▶ **WORK INSTRUCTIONS**: Each line in the records below, from the one that contains "With r²SCAN, we obtain for Fe₃InSnS₂" to the one that contains "Calculations on GdOsB4", should be reproduced exactly, the first and last included.

▶ **INFORMATION SUPPLIED**:
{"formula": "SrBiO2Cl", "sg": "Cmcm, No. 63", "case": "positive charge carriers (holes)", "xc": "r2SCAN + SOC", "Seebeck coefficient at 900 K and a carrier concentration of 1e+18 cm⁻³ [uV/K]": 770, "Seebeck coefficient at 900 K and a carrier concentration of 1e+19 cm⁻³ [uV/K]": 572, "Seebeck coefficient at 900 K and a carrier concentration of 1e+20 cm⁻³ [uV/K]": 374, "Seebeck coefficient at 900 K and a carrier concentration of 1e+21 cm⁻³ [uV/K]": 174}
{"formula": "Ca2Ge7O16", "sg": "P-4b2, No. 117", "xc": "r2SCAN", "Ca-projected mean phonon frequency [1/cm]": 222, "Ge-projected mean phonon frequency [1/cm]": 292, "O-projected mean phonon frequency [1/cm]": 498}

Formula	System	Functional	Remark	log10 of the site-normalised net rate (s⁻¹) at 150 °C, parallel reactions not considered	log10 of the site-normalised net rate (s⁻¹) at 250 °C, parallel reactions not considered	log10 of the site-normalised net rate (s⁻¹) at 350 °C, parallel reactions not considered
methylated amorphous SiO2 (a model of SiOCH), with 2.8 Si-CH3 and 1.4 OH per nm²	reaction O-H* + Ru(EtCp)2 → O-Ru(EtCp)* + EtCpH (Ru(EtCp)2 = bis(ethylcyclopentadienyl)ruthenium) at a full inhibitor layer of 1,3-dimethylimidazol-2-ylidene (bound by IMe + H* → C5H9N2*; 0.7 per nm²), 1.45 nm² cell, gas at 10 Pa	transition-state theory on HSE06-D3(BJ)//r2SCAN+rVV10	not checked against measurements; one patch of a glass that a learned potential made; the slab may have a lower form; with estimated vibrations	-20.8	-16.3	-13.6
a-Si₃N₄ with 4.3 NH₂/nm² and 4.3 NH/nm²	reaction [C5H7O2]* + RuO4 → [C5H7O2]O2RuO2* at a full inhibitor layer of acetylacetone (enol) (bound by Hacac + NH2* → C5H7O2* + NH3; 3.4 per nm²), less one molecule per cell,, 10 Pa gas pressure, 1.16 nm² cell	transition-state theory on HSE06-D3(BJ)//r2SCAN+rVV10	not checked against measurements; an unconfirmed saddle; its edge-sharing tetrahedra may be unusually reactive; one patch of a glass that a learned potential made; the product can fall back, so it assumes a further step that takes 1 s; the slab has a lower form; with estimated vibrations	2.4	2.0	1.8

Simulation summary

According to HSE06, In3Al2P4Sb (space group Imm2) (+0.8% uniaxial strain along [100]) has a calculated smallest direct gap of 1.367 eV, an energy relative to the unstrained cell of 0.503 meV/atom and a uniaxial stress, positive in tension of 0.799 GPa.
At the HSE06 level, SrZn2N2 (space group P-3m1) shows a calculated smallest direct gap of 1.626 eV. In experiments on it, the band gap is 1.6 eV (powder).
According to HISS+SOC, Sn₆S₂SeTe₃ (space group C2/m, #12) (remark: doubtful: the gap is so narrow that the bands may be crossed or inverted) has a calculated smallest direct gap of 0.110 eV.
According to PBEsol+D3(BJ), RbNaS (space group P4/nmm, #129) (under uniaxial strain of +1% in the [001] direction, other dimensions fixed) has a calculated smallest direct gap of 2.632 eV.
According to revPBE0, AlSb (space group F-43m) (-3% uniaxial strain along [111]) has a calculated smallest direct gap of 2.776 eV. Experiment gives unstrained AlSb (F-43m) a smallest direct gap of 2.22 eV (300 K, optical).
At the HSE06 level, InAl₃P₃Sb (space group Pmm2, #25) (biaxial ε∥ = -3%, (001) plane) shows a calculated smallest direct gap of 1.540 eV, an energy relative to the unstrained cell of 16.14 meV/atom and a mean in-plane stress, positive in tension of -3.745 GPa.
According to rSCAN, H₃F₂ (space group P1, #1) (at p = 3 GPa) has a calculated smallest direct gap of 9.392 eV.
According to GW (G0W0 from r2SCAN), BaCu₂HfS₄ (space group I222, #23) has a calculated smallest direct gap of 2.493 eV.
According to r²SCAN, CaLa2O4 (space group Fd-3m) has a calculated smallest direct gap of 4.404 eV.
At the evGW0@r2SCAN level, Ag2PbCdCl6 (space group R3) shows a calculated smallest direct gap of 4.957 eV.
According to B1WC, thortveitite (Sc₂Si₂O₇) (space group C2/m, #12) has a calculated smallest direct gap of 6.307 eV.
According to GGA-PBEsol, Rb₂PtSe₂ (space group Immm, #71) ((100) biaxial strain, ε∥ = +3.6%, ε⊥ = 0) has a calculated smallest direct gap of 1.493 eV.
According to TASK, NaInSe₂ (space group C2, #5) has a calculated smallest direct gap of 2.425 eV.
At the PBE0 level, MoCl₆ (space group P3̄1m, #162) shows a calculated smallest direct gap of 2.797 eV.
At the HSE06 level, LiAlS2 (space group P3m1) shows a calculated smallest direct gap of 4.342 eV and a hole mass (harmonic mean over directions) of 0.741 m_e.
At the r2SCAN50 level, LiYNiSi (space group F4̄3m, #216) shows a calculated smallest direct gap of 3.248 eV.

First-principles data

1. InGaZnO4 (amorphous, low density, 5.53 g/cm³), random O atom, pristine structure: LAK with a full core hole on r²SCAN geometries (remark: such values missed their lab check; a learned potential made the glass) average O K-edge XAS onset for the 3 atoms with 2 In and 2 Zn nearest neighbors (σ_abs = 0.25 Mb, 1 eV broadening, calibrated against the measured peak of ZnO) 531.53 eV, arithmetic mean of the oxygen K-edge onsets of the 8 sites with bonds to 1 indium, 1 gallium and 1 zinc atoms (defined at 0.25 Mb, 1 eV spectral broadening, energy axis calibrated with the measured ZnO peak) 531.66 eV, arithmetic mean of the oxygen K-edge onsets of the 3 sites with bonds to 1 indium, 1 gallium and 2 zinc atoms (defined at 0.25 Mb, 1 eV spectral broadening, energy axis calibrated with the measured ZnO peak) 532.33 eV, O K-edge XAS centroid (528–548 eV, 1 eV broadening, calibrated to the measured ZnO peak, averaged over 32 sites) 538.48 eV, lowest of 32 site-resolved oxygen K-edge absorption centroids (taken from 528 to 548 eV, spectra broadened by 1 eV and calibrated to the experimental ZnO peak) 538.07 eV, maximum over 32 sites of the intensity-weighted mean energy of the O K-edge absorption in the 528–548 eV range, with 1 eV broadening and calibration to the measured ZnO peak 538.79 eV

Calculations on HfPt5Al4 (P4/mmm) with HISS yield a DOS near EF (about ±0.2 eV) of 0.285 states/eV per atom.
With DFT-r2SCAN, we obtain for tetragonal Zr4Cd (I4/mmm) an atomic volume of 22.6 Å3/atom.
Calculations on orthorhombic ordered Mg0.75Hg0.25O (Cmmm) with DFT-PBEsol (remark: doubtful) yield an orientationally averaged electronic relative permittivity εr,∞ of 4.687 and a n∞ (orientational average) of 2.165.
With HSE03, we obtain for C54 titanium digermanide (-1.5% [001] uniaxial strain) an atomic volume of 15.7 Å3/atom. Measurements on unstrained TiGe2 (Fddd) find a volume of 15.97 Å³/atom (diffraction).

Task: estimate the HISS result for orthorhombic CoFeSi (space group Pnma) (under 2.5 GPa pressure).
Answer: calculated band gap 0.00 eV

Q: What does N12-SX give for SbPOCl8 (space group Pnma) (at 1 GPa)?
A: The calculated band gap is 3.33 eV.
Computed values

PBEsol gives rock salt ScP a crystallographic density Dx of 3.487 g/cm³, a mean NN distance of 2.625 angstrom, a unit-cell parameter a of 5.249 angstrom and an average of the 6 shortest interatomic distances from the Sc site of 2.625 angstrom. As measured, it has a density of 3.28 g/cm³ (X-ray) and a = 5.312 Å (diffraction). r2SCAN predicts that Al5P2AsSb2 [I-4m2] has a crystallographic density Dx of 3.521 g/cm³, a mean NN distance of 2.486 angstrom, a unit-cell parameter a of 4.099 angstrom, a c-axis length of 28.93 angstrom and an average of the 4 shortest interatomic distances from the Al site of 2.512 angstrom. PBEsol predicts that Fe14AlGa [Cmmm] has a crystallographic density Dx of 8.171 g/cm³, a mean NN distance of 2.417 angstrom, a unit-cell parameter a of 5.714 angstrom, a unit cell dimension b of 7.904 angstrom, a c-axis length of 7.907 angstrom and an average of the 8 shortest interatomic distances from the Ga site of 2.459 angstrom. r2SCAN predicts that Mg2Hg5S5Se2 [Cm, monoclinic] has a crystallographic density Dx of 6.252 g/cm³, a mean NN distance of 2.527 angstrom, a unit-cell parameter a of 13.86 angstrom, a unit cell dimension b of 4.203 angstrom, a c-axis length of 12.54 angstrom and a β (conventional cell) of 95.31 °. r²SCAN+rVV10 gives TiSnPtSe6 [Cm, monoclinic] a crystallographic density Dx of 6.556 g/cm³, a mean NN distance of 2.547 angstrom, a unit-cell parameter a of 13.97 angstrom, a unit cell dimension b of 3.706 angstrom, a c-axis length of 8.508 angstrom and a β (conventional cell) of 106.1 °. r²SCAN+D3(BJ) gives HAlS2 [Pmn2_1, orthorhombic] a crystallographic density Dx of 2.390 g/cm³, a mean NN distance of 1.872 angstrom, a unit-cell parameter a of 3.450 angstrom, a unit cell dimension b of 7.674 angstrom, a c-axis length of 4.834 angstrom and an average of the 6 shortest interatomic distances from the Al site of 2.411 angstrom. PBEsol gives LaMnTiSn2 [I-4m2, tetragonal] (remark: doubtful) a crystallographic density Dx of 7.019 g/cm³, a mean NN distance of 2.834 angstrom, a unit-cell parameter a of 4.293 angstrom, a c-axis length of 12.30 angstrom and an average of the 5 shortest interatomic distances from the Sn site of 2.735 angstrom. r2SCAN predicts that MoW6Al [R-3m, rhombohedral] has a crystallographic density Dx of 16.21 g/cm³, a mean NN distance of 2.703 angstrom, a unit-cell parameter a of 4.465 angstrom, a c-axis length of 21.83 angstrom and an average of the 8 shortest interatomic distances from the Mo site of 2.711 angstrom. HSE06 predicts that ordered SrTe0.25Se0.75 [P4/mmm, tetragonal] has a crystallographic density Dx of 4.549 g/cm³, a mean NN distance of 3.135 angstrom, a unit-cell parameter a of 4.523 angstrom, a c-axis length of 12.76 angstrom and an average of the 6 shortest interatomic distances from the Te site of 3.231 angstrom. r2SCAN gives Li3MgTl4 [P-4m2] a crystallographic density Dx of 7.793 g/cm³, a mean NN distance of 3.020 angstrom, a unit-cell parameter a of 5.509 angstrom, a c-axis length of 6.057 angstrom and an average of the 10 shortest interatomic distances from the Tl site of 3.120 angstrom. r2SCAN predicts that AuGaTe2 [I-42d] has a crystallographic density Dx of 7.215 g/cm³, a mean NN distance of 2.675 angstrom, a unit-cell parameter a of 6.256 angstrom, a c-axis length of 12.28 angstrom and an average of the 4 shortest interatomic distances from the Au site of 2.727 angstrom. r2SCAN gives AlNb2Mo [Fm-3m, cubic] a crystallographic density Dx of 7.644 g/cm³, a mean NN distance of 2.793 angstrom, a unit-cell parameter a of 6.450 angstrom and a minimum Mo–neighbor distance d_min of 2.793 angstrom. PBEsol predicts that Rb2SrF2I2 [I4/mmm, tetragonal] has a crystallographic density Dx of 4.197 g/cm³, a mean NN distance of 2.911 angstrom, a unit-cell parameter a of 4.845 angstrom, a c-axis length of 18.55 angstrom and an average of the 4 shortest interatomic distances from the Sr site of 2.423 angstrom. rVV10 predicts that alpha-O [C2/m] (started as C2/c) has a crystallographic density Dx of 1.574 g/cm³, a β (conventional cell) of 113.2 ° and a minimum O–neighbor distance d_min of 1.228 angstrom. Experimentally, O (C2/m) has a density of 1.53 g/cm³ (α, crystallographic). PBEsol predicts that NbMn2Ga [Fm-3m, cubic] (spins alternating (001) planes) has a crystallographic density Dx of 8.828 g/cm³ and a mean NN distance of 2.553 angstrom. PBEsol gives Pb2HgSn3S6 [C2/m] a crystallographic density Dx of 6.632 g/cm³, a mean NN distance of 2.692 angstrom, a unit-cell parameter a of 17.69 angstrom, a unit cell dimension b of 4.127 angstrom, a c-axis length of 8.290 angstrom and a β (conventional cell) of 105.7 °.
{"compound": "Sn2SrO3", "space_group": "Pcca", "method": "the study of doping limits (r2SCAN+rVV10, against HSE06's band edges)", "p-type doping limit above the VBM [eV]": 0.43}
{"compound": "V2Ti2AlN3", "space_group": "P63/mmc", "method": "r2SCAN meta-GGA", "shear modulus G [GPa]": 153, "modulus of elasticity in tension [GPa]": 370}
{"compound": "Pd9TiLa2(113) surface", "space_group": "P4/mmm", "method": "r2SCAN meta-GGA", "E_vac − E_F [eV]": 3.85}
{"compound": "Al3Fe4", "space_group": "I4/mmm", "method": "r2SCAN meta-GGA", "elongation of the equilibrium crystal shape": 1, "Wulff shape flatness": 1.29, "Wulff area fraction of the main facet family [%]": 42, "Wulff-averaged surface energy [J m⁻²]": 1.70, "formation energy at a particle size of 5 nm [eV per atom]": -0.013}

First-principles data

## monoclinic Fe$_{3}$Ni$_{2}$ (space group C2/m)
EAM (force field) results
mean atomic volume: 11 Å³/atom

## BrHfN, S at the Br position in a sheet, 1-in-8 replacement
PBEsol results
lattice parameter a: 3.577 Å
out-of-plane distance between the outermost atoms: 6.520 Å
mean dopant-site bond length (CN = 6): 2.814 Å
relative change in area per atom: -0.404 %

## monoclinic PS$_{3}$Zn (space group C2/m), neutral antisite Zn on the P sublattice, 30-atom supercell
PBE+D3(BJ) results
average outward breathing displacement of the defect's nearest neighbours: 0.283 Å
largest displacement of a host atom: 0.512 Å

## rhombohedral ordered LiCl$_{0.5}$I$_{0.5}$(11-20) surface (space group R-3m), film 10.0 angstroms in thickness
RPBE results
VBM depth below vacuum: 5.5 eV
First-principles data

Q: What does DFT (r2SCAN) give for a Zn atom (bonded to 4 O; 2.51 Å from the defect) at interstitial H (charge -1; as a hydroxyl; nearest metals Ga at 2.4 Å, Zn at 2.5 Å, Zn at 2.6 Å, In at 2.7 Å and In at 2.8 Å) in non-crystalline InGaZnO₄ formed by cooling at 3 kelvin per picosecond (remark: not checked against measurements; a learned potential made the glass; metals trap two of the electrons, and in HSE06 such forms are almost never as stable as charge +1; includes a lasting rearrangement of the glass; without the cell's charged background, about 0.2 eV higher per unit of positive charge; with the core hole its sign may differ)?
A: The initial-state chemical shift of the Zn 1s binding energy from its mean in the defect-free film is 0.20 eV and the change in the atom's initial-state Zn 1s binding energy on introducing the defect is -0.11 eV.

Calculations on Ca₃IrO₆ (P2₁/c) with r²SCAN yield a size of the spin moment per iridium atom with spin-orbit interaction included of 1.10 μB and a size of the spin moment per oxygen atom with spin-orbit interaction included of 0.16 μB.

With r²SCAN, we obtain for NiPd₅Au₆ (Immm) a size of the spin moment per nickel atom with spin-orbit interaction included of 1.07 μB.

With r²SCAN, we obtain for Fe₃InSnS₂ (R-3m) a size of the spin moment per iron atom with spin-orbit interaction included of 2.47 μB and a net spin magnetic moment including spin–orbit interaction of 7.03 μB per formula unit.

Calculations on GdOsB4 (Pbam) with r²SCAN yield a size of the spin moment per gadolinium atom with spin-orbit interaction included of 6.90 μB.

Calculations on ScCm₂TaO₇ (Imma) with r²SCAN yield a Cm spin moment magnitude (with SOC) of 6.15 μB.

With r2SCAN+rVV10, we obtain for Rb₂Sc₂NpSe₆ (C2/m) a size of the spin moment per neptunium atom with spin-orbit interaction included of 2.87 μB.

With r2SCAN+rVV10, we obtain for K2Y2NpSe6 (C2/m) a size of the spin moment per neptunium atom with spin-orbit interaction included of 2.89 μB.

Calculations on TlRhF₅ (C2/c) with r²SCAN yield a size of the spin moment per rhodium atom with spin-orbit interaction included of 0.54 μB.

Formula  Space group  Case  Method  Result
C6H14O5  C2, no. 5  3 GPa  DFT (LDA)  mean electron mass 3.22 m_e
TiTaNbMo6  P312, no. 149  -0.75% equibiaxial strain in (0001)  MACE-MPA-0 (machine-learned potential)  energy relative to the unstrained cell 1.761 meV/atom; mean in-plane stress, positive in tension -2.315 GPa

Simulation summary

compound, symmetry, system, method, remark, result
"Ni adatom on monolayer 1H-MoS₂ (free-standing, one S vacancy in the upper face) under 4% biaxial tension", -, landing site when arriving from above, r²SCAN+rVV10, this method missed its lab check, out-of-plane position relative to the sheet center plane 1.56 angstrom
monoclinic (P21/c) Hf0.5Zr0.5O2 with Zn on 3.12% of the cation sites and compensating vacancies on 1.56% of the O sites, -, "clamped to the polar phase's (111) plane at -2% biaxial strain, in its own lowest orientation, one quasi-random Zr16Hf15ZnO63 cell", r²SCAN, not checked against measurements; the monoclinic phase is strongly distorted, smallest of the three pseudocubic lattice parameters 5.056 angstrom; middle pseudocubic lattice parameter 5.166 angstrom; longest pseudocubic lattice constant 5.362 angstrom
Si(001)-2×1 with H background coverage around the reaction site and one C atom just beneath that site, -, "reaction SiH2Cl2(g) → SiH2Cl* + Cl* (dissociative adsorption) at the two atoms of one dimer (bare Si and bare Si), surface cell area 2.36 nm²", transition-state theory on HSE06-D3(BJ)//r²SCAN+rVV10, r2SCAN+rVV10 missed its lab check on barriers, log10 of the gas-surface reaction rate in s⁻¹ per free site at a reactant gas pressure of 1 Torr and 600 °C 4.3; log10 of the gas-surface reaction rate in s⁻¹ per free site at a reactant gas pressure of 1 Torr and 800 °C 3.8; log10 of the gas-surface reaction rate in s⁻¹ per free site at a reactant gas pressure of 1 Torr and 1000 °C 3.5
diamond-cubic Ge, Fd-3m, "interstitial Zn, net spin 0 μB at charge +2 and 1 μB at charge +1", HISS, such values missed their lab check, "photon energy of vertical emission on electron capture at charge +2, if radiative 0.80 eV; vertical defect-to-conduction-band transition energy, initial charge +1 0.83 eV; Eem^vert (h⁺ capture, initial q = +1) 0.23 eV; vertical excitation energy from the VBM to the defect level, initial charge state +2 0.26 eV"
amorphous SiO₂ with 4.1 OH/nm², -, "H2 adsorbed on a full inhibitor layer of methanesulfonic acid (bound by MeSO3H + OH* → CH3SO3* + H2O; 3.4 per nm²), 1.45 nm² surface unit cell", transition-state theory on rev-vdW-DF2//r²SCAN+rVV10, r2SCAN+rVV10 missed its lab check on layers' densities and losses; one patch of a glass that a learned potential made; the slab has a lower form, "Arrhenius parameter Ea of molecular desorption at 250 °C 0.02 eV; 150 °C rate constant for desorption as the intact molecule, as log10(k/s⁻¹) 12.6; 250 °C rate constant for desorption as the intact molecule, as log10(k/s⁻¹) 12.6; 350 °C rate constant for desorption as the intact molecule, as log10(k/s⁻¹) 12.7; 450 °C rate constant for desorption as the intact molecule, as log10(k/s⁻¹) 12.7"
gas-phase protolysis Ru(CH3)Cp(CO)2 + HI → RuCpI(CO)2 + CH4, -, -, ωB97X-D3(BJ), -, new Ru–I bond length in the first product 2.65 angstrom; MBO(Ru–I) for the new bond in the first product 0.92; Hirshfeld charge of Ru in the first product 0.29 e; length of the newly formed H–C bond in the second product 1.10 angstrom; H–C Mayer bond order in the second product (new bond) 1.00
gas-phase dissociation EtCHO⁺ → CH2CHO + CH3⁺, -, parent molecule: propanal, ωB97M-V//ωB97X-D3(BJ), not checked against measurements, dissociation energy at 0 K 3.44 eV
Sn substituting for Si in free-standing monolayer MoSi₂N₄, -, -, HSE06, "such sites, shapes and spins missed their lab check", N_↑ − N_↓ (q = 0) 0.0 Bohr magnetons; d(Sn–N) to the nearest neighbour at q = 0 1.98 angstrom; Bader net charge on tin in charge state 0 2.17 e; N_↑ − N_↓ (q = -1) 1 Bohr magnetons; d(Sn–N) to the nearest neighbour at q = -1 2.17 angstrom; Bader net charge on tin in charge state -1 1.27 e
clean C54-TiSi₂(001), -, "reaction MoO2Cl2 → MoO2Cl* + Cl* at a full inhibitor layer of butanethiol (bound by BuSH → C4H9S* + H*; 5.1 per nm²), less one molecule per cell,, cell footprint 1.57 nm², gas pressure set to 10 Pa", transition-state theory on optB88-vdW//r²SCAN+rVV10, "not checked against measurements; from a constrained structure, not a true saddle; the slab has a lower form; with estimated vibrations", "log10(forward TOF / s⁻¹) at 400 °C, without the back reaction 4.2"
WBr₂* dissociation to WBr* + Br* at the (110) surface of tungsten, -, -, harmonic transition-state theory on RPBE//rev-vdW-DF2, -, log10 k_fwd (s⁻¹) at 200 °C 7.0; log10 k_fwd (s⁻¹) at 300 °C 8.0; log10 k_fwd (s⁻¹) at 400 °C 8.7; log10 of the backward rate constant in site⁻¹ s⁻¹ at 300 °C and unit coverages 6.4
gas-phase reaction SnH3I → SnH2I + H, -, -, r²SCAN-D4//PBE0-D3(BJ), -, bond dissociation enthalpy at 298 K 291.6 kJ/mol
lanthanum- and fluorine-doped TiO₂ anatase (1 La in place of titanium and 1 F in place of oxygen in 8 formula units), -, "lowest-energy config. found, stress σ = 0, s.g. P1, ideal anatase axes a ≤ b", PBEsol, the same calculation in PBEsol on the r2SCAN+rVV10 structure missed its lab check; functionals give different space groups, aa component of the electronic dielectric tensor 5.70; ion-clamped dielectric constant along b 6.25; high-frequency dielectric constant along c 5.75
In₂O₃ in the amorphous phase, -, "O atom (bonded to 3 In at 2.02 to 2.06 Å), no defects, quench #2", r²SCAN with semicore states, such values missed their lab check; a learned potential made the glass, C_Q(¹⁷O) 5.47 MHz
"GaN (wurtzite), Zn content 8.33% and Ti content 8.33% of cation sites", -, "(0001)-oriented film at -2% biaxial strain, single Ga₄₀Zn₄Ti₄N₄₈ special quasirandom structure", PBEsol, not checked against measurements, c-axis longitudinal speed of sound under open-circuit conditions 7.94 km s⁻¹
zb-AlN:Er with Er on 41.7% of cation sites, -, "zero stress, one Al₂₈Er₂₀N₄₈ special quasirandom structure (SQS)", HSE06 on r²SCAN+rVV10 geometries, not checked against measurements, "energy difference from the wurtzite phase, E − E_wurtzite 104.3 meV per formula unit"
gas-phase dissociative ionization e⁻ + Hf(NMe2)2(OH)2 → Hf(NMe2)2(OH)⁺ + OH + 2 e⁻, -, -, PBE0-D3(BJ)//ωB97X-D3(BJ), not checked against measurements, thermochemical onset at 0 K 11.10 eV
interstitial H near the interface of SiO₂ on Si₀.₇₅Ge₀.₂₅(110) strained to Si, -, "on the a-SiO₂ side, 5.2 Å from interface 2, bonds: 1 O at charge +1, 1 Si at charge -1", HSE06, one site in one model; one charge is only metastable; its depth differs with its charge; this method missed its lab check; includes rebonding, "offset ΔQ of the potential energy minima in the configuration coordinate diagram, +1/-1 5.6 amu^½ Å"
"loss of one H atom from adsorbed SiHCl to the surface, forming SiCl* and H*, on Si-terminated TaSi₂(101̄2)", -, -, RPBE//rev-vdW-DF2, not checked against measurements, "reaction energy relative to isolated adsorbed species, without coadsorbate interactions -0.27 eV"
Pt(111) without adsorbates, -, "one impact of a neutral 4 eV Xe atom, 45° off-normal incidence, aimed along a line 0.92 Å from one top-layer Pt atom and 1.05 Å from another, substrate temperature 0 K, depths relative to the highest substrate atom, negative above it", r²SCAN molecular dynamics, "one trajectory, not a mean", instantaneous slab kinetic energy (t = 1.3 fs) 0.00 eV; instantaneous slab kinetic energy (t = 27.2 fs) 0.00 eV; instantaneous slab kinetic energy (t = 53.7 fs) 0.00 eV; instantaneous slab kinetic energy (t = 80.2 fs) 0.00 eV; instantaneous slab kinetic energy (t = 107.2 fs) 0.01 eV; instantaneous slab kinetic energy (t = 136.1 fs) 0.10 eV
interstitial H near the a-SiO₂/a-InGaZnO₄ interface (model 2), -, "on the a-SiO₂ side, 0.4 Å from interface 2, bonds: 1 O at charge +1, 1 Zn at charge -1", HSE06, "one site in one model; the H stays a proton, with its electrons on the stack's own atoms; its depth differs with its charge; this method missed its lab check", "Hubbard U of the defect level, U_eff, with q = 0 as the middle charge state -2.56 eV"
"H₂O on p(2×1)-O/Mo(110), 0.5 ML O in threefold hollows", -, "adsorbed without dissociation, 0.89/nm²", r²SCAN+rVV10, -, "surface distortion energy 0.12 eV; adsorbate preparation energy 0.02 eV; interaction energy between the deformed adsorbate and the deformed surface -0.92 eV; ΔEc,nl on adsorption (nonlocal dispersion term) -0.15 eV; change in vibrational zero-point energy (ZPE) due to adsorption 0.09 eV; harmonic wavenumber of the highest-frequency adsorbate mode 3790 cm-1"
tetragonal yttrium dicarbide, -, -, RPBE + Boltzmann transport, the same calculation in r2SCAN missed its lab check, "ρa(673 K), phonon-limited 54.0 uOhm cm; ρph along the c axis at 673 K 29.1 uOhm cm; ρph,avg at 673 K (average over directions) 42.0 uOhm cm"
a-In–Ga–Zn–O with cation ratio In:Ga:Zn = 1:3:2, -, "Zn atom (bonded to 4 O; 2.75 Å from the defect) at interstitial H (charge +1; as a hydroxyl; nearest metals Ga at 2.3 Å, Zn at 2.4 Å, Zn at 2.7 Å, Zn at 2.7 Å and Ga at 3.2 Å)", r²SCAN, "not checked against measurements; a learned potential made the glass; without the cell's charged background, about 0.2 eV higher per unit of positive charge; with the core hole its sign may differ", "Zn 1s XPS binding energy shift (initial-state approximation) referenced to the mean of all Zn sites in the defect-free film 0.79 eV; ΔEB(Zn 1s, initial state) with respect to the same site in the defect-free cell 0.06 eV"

▶ **RESULT**:
With r²SCAN, we obtain for Fe₃InSnS₂ (R-3m) a size of the spin moment per iron atom with spin-orbit interaction included of 2.47 μB and a net spin magnetic moment including spin–orbit interaction of 7.03 μB per formula unit.

Calculations on GdOsB4 (Pbam) with r²SCAN yield a size of the spin moment per gadolinium atom with spin-orbit interaction included of 6.90 μB.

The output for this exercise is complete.